**What the task asks**
Among the entries, find each line that includes the string "total" and list it.

**Data**

{"formula": "W2V2SeTe7", "sg": "P3m1", "xc": "rev-vdW-DF2", "volume per atom [Å³/atom]": 24.6}
{"formula": "monoclinic In2Ga2NAs3", "sg": "Pm", "xc": "PBEsol", "volume per atom [Å³/atom]": 21.6}
{"formula": "T′-lanthanum cuprate", "xc": "PET-OMat-S (machine-learned potential)", "volume per atom [Å³/atom]": 14.6, "lab value": "La2CuO4 (Cmce): volume = 13.58 Å³/atom (diffraction)"}
{"formula": "gallium selenide", "case": "two-dimensional structure", "xc": "LDA", "EA [eV]": 3.88}
{"formula": "monoclinic Sn3GeO8", "sg": "C2/m", "xc": "MACE-MPA-0 (machine-learned potential)", "volume per atom [Å³/atom]": 11.8}
{"formula": "cubic perovskite SrNbO3", "sg": "Pm-3m", "case": "+2.4% biaxial strain in the (001) plane, other dimensions held", "xc": "PBEsol", "remark": "doubtful: the k-mesh, or the interpolation on it, may be too coarse", "N(E_F) [states/eV per atom]": 0.255}
{"formula": "3C-aluminum nitride", "case": "+2% (111) biaxial strain", "xc": "MEAM (force field)", "E_strained − E_unstrained [meV atom⁻¹]": 9.327, "average in-plane stress (tensile positive) [GPa]": 6.975}
{"formula": "ScBi4Mn3O12", "sg": "C2", "xc": "PBE+U", "maximum site-projected spin moment [μ_B]": 3.940}
{"formula": "CaSe2", "sg": "I4/mmm", "xc": "LDA", "remark": "without LO-TO splitting", "highest optical phonon frequency at Γ [cm-1]": 234}
{"formula": "tetragonal Fe6PtNi", "sg": "P4/mmm", "case": "+0.75% [110] uniaxial strain", "xc": "SCAN", "D(E) averaged from about 0.2 eV below to about 0.2 eV above E_F [states/eV per atom]": 0.601, "spin polarisation in the vicinity of the Fermi level [%]": -60.32, "maximum site-projected spin moment [μ_B]": 2.962}
{"formula": "monoclinic Y6ScGaN8", "sg": "C2/m", "xc": "LDA", "theoretical band gap [eV]": 0.19}
{"formula": "CuZnH4", "sg": "Cmmm", "xc": "PBE", "volume per atom [Å³/atom]": 9.0}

{"compound": "wurtzite-structure AlN containing 8.33 at.% calcium and 8.33 at.% titanium relative to total cations", "system": "(0001) film, equibiaxial strain +1%, one SQS realization, cell contents Al40Ca4Ti4N48", "method": "LDA", "remark": "the same calculation in r2SCAN+rVV10 missed its lab check", "k_t² [%]": 14.1}
{"compound": "wurtzite-structure AlN containing 12.5 at.% zinc and 12.5 at.% titanium relative to total cations", "system": "zero pressure, one Al36Zn6Ti6N48 SQS", "method": "LDA", "remark": "the same calculation in r2SCAN+rVV10 missed its lab check", "k_t² [%]": 10.6}
{"compound": "wurtzite GaN with Zn on 6.25% of the cation sites and W on 2.08% of the cation sites", "system": "stress-free, one quasi-random Ga44Zn3WN48 cell", "method": "r²SCAN", "remark": "not checked against measurements", "k_t² [%]": 1.3}
{"compound": "wurtzite GaN containing 8.33 at.% neodymium relative to total cations", "system": "zero pressure, one Ga44Nd4N48 SQS", "method": "r2SCAN+rVV10", "remark": "not checked against measurements", "k_t² [%]": 2.5}
{"compound": "wurtzite GaN with Fe on 25% of the cation sites", "system": "stress-free, one quasi-random Ga36Fe12N48 cell", "method": "r2SCAN+rVV10", "remark": "not checked against measurements; the gap is narrow, which makes responses unsure; an electronic state is unsure", "k_t² [%]": 1.6}
{"compound": "wurtzite GaN with Sc on 41.7% of the cation sites, with the dopants filling adjacent basal planes in turn", "system": "stress-free, Ga28Sc20N48 cell", "method": "HSE", "remark": "not checked against measurements", "k_t² [%]": 4.0}
{"compound": "wurtzite GaN containing 25 at.% erbium relative to total cations", "system": "zero pressure, one Ga36Er12N48 SQS", "method": "r²SCAN", "remark": "not checked against measurements", "k_t² [%]": 7.1}
{"compound": "wurtzite-structure Al0.75Sc0.25N containing 8.33 at.% zinc and 8.33 at.% zirconium relative to total cations", "system": "zero pressure, one Al28Sc12Zr4Zn4N48 SQS", "method": "r²SCAN", "remark": "the same calculation in r2SCAN+rVV10 missed its lab check", "k_t² [%]": 19.0}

Calculated properties

Calculations on CO₂-III [Cmce] with r²SCAN+D3(BJ)-ATM yield an energy relative to the P42/mnm phase of -0.47 meV/atom.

Computed values

Compound & Symmetry & Case & Functional & Nearest-neighbor distance averaged over all atoms [Å] & Mean distance between the aluminum site and the 6 closest atoms [Å] \\
\hline
Sc2AlBiO6 & R3 & on the lattice of Sc2TiBiO6 & DFT-PBE & 2.053 & 2.007 \\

First-principles data

two-atom system of uncharged Ag and In in free space, indium projectile, silver target at rest, energies in the laboratory system, classical scattering by the repulsive branch of the lowest state identified by scalar-relativistic r2SCAN (remark: not checked against measurements) → nuclear stopping cross section at 206 eV 555 eV Å², nuclear stopping cross section at 619 eV 1080 eV Å², nuclear stopping cross section at 2064 eV 2000 eV Å², nuclear stopping cross section at 6193 eV 3290 eV Å²
two-atom system of uncharged He and Mo in free space, molybdenum projectile, helium target at rest, energies in the laboratory system, classical scattering by the repulsive branch of the lowest state identified by scalar-relativistic r2SCAN (remark: not checked against measurements) → nuclear stopping cross section at 2497 eV 310 eV Å², nuclear stopping cross section at 7492 eV 468 eV Å², nuclear stopping cross section at 24972 eV 624 eV Å², nuclear stopping cross section at 74916 eV 648 eV Å²
two-atom system of uncharged H and Ag in free space, hydrogen projectile, silver target at rest, energies in the laboratory system, classical scattering by the repulsive branch of the lowest state identified by scalar-relativistic r2SCAN (remark: not checked against measurements) → nuclear stopping cross section at 101 eV 1.90 eV Å², nuclear stopping cross section at 303 eV 2.85 eV Å², nuclear stopping cross section at 1009 eV 3.48 eV Å², nuclear stopping cross section at 3028 eV 3.33 eV Å²
two-atom system of uncharged V and La in free space, lanthanum projectile, vanadium target at rest, energies in the laboratory system, classical scattering by the repulsive branch of the lowest state identified by scalar-relativistic r2SCAN (remark: not checked against measurements) → nuclear stopping cross section at 373 eV 630 eV Å², nuclear stopping cross section at 1118 eV 1200 eV Å², nuclear stopping cross section at 3727 eV 2150 eV Å², nuclear stopping cross section at 11180 eV 3390 eV Å²
two-atom system of uncharged S and Cu in free space, copper projectile, sulfur target at rest, energies in the laboratory system, classical scattering by the repulsive branch of the lowest state identified by scalar-relativistic r2SCAN (remark: not checked against measurements) → nuclear stopping cross section at 298 eV 387 eV Å², nuclear stopping cross section at 895 eV 706 eV Å², nuclear stopping cross section at 2982 eV 1250 eV Å², nuclear stopping cross section at 8946 eV 1760 eV Å²
an isolated pair of neutral He and Ag atoms, lowest electronic state found, classical scattering by the repulsive part of the potential, Ag striking He at rest, by laboratory energy by scalar-relativistic r2SCAN (remark: not checked against measurements) → nuclear stopping cross section at 2795 eV 303 eV Å², nuclear stopping cross section at 8385 eV 465 eV Å², nuclear stopping cross section at 27950 eV 657 eV Å², nuclear stopping cross section at 83849 eV 717 eV Å²
two-atom system of uncharged Cl and Sc in free space, scandium projectile, chlorine target at rest, energies in the laboratory system, classical scattering by the repulsive branch of the lowest state identified by scalar-relativistic r2SCAN (remark: not checked against measurements) → nuclear stopping cross section at 227 eV 378 eV Å², nuclear stopping cross section at 680 eV 660 eV Å², nuclear stopping cross section at 2268 eV 1020 eV Å², nuclear stopping cross section at 6804 eV 1340 eV Å²
an isolated pair of neutral Na and P atoms, lowest electronic state found, classical scattering by the repulsive part of the potential, Na striking P at rest, by laboratory energy by scalar-relativistic r2SCAN (remark: not checked against measurements) → nuclear stopping cross section at 174 eV 204 eV Å², nuclear stopping cross section at 523 eV 343 eV Å², nuclear stopping cross section at 1742 eV 505 eV Å², nuclear stopping cross section at 5227 eV 598 eV Å²
two-atom system of uncharged P and In in free space, phosphorus projectile, indium target at rest, energies in the laboratory system, classical scattering by the repulsive branch of the lowest state identified by scalar-relativistic r2SCAN (remark: not checked against measurements) → nuclear stopping cross section at 127 eV 164 eV Å², nuclear stopping cross section at 381 eV 302 eV Å², nuclear stopping cross section at 1270 eV 532 eV Å², nuclear stopping cross section at 3809 eV 765 eV Å²
two-atom system of uncharged Sn and Hf in free space, tin projectile, hafnium target at rest, energies in the laboratory system, classical scattering by the repulsive branch of the lowest state identified by scalar-relativistic r2SCAN (remark: not checked against measurements) → nuclear stopping cross section at 167 eV 442 eV Å², nuclear stopping cross section at 500 eV 849 eV Å², nuclear stopping cross section at 1665 eV 1620 eV Å², nuclear stopping cross section at 4995 eV 2740 eV Å²
two-atom system of uncharged Fe and Ba in free space, iron projectile, barium target at rest, energies in the laboratory system, classical scattering by the repulsive branch of the lowest state identified by scalar-relativistic r2SCAN (remark: not checked against measurements) → nuclear stopping cross section at 141 eV 240 eV Å², nuclear stopping cross section at 422 eV 468 eV Å², nuclear stopping cross section at 1407 eV 877 eV Å², nuclear stopping cross section at 4220 eV 1390 eV Å²
two-atom system of uncharged Li and Fe in free space, lithium projectile, iron target at rest, energies in the laboratory system, classical scattering by the repulsive branch of the lowest state identified by scalar-relativistic r2SCAN (remark: not checked against measurements) → nuclear stopping cross section at 112 eV 32.1 eV Å², nuclear stopping cross section at 337 eV 48.4 eV Å², nuclear stopping cross section at 1124 eV 65.9 eV Å², nuclear stopping cross section at 3373 eV 74.8 eV Å²
two-atom system of uncharged B and Sb in free space, antimony projectile, boron target at rest, energies in the laboratory system, classical scattering by the repulsive branch of the lowest state identified by scalar-relativistic r2SCAN (remark: not checked against measurements) → nuclear stopping cross section at 1226 eV 489 eV Å², nuclear stopping cross section at 3679 eV 820 eV Å², nuclear stopping cross section at 12264 eV 1280 eV Å², nuclear stopping cross section at 36791 eV 1620 eV Å²
an isolated pair of neutral B and Au atoms, lowest electronic state found, classical scattering by the repulsive part of the potential, B striking Au at rest, by laboratory energy by scalar-relativistic r2SCAN (remark: not checked against measurements) → nuclear stopping cross section at 105 eV 27.0 eV Å², nuclear stopping cross section at 316 eV 48.8 eV Å², nuclear stopping cross section at 1055 eV 78.7 eV Å², nuclear stopping cross section at 3165 eV 107 eV Å²
an isolated pair of neutral Ti and Tc atoms, lowest electronic state found, classical scattering by the repulsive part of the potential, Tc striking Ti at rest, by laboratory energy by scalar-relativistic r2SCAN (remark: not checked against measurements) → nuclear stopping cross section at 305 eV 477 eV Å², nuclear stopping cross section at 914 eV 943 eV Å², nuclear stopping cross section at 3045 eV 1790 eV Å², nuclear stopping cross section at 9136 eV 2720 eV Å²
two-atom system of uncharged Li and Os in free space, osmium projectile, lithium target at rest, energies in the laboratory system, classical scattering by the repulsive branch of the lowest state identified by scalar-relativistic r2SCAN (remark: not checked against measurements) → nuclear stopping cross section at 2841 eV 398 eV Å², nuclear stopping cross section at 8523 eV 660 eV Å², nuclear stopping cross section at 28411 eV 1010 eV Å², nuclear stopping cross section at 85232 eV 1290 eV Å²
an isolated pair of neutral Zn and In atoms, lowest electronic state found, classical scattering by the repulsive part of the potential, In striking Zn at rest, by laboratory energy by scalar-relativistic r2SCAN (remark: not checked against measurements) → nuclear stopping cross section at 276 eV 564 eV Å², nuclear stopping cross section at 827 eV 1090 eV Å², nuclear stopping cross section at 2756 eV 1960 eV Å², nuclear stopping cross section at 8268 eV 3120 eV Å²
two-atom system of uncharged Al and Se in free space, selenium projectile, aluminum target at rest, energies in the laboratory system, classical scattering by the repulsive branch of the lowest state identified by scalar-relativistic r2SCAN (remark: not checked against measurements; the basis may hold a barely bound electron too tightly) → nuclear stopping cross section at 3927 eV 1420 eV Å², nuclear stopping cross section at 11781 eV 1950 eV Å²
two-atom system of uncharged Cs and Ir in free space, iridium projectile, cesium target at rest, energies in the laboratory system, classical scattering by the repulsive branch of the lowest state identified by scalar-relativistic r2SCAN (remark: not checked against measurements) → nuclear stopping cross section at 245 eV 668 eV Å², nuclear stopping cross section at 734 eV 1350 eV Å², nuclear stopping cross section at 2446 eV 2650 eV Å², nuclear stopping cross section at 7339 eV 4480 eV Å²
an isolated pair of neutral Xe and Lu atoms, lowest electronic state found, classical scattering by the repulsive part of the potential, Lu striking Xe at rest, by laboratory energy by scalar-relativistic r2SCAN (remark: not checked against measurements) → nuclear stopping cross section at 233 eV 683 eV Å², nuclear stopping cross section at 700 eV 1280 eV Å², nuclear stopping cross section at 2333 eV 2380 eV Å², nuclear stopping cross section at 6998 eV 4010 eV Å²
two-atom system of uncharged O and Cs in free space, oxygen projectile, cesium target at rest, energies in the laboratory system, classical scattering by the repulsive branch of the lowest state identified by scalar-relativistic r2SCAN (remark: not checked against measurements) → nuclear stopping cross section at 112 eV 68.0 eV Å², nuclear stopping cross section at 336 eV 125 eV Å², nuclear stopping cross section at 1120 eV 201 eV Å², nuclear stopping cross section at 3361 eV 276 eV Å²
two-atom system of uncharged Re and Pb in free space, lead projectile, rhenium target at rest, energies in the laboratory system, classical scattering by the repulsive branch of the lowest state identified by scalar-relativistic r2SCAN (remark: not checked against measurements) → nuclear stopping cross section at 211 eV 636 eV Å², nuclear stopping cross section at 634 eV 1250 eV Å², nuclear stopping cross section at 2113 eV 2440 eV Å², nuclear stopping cross section at 6338 eV 4270 eV Å²
two-atom system of uncharged Hf and Ir in free space, iridium projectile, hafnium target at rest, energies in the laboratory system, classical scattering by the repulsive branch of the lowest state identified by scalar-relativistic r2SCAN (remark: not checked against measurements) → nuclear stopping cross section at 208 eV 519 eV Å², nuclear stopping cross section at 623 eV 1080 eV Å², nuclear stopping cross section at 2077 eV 2210 eV Å², nuclear stopping cross section at 6231 eV 3950 eV Å²
an isolated pair of neutral Co and Ag atoms, lowest electronic state found, classical scattering by the repulsive part of the potential, Co striking Ag at rest, by laboratory energy by scalar-relativistic r2SCAN (remark: not checked against measurements) → nuclear stopping cross section at 155 eV 290 eV Å², nuclear stopping cross section at 464 eV 541 eV Å², nuclear stopping cross section at 1546 eV 992 eV Å², nuclear stopping cross section at 4639 eV 1620 eV Å²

**Worked solution**
{"compound": "wurtzite-structure AlN containing 8.33 at.% calcium and 8.33 at.% titanium relative to total cations", "system": "(0001) film, equibiaxial strain +1%, one SQS realization, cell contents Al40Ca4Ti4N48", "method": "LDA", "remark": "the same calculation in r2SCAN+rVV10 missed its lab check", "k_t² [%]": 14.1}
{"compound": "wurtzite-structure AlN containing 12.5 at.% zinc and 12.5 at.% titanium relative to total cations", "system": "zero pressure, one Al36Zn6Ti6N48 SQS", "method": "LDA", "remark": "the same calculation in r2SCAN+rVV10 missed its lab check", "k_t² [%]": 10.6}
{"compound": "wurtzite GaN containing 8.33 at.% neodymium relative to total cations", "system": "zero pressure, one Ga44Nd4N48 SQS", "method": "r2SCAN+rVV10", "remark": "not checked against measurements", "k_t² [%]": 2.5}
{"compound": "wurtzite GaN containing 25 at.% erbium relative to total cations", "system": "zero pressure, one Ga36Er12N48 SQS", "method": "r²SCAN", "remark": "not checked against measurements", "k_t² [%]": 7.1}
{"compound": "wurtzite-structure Al0.75Sc0.25N containing 8.33 at.% zinc and 8.33 at.% zirconium relative to total cations", "system": "zero pressure, one Al28Sc12Zr4Zn4N48 SQS", "method": "r²SCAN", "remark": "the same calculation in r2SCAN+rVV10 missed its lab check", "k_t² [%]": 19.0}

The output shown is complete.